■ **What you need to do**:
1. List every post in the bug report on JSON_VALUE() that opens with a bracketed date and time, giving that date and time and the name of the poster.
2. Using the bug report on JSON_VALUE(), answer these questions.
(a) What severity is the bug given?
(b) What output is noted for the query that uses the path '$.price' without LOWER?
(c) Which function appears in the path parameter of the call that Justin Levene tried?

■ **Exercise passage**:
*** Block opens ***
Bug #103361 JSON_VALUE() does not accept an expression in path parameter
Submitted: 19 Apr 6:00 Modified: 19 Apr 6:19
Reporter: Владислав Сокол Email Updates:
Status: Verified Impact on me:
Category:MySQL Server: JSON Severity:S3 (Non-critical)
Version:8.0.23 OS:Any
Assigned to: CPU Architecture:Any

[19 Apr 6:00] Владислав Сокол
JSON_VALUE() accepts path parameter when string literal provided but fails if an expression is provided.

How to repeat:
CREATE TABLE test (`order` JSON)
SELECT '{"id":1,"price":123}' `order`;

SELECT JSON_VALUE(`order`, '$.price') price
FROM test;

-- output: price = 123

SELECT JSON_VALUE(`order`, LOWER('$.price')) price
FROM test

-- output: You have an error in your SQL syntax; check the manual that corresponds to your MySQL server version for the right syntax to use near 'LOWER('$.price'))
FROM test' at line 1

-- fiddle: https://dbfiddle.uk/?rdbms=mysql_8.0&fiddle=762a9885fa071f6f5c0d5d0583374a15
[19 Apr 6:19] MySQL Verification Team
Hello Владислав Сокол,

Thank you for the report and feedback.

[13 May 23:05] Justin Levene
Can confirm in 8.0.23 I tried

json_value(my_json, CONCAT("$[",y,"].QTY") )

The above does not work
*** Block closes ***
■ **Given data**:
*** Block opens ***
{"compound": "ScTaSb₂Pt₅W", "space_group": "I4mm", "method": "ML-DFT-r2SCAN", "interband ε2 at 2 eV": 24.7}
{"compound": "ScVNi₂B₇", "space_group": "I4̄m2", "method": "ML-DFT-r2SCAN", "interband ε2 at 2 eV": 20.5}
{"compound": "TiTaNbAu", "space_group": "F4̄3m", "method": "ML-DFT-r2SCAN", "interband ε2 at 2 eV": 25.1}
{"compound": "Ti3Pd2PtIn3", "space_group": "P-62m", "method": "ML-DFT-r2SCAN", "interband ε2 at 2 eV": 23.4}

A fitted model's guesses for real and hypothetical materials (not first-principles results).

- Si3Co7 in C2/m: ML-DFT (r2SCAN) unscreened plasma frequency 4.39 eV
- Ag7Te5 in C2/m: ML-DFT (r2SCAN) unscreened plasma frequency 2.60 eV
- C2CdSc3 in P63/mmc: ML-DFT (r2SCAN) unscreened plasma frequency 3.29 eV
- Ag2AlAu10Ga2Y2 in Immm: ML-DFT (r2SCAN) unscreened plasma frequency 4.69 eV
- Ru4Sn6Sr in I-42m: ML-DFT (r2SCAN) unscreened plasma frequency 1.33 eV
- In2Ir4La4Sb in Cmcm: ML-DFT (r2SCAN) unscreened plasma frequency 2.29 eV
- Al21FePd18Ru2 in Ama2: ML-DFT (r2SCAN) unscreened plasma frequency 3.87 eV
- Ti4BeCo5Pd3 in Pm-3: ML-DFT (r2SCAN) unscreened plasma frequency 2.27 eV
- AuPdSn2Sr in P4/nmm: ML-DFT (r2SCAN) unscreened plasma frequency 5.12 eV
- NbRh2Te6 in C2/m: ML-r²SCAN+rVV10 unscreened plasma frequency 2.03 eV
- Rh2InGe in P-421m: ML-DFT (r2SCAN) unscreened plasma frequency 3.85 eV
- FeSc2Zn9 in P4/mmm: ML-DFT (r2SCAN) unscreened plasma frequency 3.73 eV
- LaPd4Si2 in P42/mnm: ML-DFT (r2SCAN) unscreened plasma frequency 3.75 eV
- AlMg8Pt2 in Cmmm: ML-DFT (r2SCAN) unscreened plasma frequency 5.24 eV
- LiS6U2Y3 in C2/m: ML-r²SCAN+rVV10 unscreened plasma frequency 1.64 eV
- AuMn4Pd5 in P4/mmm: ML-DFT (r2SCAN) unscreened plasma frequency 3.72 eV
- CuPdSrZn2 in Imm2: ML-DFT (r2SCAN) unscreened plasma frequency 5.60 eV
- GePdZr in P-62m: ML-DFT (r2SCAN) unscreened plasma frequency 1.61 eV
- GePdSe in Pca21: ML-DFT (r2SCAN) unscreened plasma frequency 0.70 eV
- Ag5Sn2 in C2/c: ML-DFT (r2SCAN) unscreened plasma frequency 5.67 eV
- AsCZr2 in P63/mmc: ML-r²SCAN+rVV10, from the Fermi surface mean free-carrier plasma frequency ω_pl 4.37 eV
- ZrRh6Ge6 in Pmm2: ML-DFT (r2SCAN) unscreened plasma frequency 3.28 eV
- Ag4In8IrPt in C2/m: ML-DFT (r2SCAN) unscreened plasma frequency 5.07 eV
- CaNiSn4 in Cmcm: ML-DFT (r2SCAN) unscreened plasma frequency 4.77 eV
*** Block closes ***
■ **Responses for each task**:
1.
- 19 Apr 6:00: Владислав Сокол
- 19 Apr 6:19: MySQL Verification Team
- 13 May 23:05: Justin Levene

2.
(a) S3 (Non-critical)
(b) price = 123
(c) CONCAT